According to the text on practical Scala projects, which library is used for the type-safe command-line parser?

#### TEXT SHOWN

Practical Projects

TL;DR
REST API Server: Build functional web server with http4s + Circe + Cats Effect
Data Pipeline: Memory-efficient stream processing with FS2
CLI Tool: Type-safe command-line parser with scopt
Error Handling: Collect multiple validation errors simultaneously with Cats Validated
All examples emphasize functional style with immutability, referential transparency, and type safety

Target Audience: Developers building real services with Scala

Prerequisites:

Scala basic syntax and functional programming concepts
sbt build tool usage
REST API and HTTP basics (Project 1)
(Optional) Basic knowledge of Cats Effect/IO monad

Examples of building real services with Scala. Implement REST API servers and data pipelines. These examples demonstrate how to write type-safe, maintainable code by leveraging Scala’s functional programming characteristics.

Project 1: REST API Server#

http4s is Scala’s functional HTTP library. Build web servers while maintaining immutability and referential transparency. Circe handles JSON processing, Cats Effect handles asynchronous processing.

Tech Stack

Libraries used in this project. http4s-ember is a lightweight HTTP server/client implementation, and Circe generates JSON codecs at compile time.

########
#### INPUT DATA

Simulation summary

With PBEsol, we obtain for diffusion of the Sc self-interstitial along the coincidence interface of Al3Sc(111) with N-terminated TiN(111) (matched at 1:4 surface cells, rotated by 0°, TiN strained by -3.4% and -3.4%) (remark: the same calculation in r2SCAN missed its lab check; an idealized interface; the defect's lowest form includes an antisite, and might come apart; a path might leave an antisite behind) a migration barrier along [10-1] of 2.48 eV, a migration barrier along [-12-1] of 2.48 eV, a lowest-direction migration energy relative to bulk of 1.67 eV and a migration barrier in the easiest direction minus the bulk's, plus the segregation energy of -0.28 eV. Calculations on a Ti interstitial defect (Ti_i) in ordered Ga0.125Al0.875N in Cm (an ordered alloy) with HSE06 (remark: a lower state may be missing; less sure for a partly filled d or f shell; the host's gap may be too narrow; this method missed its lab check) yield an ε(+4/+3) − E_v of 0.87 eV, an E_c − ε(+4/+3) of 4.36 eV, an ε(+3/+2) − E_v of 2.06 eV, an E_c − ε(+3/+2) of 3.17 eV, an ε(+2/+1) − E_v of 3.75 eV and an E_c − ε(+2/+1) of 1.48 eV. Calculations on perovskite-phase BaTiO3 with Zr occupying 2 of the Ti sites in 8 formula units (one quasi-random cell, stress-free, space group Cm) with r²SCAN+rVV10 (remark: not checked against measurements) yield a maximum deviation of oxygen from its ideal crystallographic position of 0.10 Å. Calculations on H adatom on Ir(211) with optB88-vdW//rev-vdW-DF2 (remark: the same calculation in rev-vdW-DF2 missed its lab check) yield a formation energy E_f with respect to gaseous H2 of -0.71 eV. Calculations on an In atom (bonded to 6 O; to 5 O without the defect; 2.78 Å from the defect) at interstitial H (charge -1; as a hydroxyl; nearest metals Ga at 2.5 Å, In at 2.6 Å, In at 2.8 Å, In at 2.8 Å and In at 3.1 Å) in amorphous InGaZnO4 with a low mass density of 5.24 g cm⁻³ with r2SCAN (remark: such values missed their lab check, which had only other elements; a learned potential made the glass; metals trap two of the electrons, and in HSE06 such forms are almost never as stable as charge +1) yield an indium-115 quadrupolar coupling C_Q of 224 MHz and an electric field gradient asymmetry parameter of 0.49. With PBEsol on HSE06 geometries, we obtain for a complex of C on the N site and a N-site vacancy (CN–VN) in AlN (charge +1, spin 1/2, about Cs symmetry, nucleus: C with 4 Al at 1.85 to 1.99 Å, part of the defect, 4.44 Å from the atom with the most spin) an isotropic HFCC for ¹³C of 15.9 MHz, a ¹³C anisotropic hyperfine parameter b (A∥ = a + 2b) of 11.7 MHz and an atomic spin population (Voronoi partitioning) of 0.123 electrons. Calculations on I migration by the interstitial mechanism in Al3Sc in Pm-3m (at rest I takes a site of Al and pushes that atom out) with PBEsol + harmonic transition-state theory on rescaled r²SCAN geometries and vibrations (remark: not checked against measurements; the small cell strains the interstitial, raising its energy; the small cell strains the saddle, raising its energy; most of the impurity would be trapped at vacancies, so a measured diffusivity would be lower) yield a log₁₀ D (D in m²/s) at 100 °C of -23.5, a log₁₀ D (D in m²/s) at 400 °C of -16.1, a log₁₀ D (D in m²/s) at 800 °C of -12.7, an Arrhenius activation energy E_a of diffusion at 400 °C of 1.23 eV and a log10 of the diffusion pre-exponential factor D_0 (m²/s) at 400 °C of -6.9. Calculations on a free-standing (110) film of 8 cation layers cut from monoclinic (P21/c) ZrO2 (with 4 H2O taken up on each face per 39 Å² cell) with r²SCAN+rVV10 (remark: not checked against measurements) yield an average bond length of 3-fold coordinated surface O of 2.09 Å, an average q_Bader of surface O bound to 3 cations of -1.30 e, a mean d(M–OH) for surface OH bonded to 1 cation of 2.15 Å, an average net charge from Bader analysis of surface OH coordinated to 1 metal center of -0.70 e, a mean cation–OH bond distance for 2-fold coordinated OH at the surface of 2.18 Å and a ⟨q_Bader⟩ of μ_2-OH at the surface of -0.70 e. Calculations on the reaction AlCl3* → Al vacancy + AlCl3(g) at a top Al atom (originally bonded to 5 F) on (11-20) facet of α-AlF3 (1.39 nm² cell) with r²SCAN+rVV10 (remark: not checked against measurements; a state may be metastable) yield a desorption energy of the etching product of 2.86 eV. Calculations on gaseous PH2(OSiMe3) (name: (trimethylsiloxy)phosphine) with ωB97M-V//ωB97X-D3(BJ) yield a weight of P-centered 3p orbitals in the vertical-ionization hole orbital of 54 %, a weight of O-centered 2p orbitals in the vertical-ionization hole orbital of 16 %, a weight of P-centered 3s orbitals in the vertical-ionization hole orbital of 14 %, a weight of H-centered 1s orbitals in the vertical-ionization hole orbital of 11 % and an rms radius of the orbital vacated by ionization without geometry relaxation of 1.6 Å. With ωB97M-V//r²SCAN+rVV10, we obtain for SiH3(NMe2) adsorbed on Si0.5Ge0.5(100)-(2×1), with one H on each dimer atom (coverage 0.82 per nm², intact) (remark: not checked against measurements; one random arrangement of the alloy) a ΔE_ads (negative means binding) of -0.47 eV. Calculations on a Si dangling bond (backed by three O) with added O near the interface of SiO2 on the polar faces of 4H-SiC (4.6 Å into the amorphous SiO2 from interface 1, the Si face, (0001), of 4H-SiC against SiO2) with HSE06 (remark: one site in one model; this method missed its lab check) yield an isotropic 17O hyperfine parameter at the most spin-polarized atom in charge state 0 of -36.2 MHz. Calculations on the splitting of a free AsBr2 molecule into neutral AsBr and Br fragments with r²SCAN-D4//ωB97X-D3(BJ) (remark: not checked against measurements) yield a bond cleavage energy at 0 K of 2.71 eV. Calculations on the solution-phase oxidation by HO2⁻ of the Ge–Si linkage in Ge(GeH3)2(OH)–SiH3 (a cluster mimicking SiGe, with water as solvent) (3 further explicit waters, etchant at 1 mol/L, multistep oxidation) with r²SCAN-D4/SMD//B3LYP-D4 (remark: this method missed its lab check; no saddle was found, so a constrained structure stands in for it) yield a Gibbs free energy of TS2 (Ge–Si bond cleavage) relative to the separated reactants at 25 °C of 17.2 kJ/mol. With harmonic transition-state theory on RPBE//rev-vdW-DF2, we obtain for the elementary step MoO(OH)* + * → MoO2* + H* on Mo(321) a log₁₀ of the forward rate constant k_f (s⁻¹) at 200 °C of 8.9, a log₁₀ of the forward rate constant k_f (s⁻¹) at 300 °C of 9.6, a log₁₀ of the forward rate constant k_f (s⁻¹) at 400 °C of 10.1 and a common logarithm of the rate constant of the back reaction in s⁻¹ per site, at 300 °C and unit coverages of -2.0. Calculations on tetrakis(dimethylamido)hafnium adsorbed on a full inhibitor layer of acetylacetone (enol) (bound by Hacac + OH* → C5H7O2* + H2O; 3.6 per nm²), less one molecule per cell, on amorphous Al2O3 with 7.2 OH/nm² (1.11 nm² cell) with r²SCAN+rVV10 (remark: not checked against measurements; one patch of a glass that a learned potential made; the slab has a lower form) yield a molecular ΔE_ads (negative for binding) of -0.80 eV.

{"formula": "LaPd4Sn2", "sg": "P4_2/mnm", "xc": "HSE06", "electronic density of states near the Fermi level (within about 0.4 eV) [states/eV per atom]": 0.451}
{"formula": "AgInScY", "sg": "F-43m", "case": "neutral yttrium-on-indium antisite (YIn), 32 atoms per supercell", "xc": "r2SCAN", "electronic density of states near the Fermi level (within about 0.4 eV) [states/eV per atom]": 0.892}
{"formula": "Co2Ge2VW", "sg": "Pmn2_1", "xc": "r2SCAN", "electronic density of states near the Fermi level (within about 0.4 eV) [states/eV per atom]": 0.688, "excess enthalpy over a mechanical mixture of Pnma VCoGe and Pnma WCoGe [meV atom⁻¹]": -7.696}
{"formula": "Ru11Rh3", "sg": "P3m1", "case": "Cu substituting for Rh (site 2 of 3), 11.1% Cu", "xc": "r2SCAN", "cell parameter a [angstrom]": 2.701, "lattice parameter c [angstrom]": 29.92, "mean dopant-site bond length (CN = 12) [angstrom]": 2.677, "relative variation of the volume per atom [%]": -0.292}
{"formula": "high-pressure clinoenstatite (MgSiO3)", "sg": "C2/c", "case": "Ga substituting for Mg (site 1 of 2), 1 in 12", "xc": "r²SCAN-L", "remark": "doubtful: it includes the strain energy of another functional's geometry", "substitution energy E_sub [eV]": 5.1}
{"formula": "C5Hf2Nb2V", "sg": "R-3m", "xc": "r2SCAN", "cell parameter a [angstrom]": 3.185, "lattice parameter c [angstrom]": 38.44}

########

- [WRITTEN SOLUTION]: scopt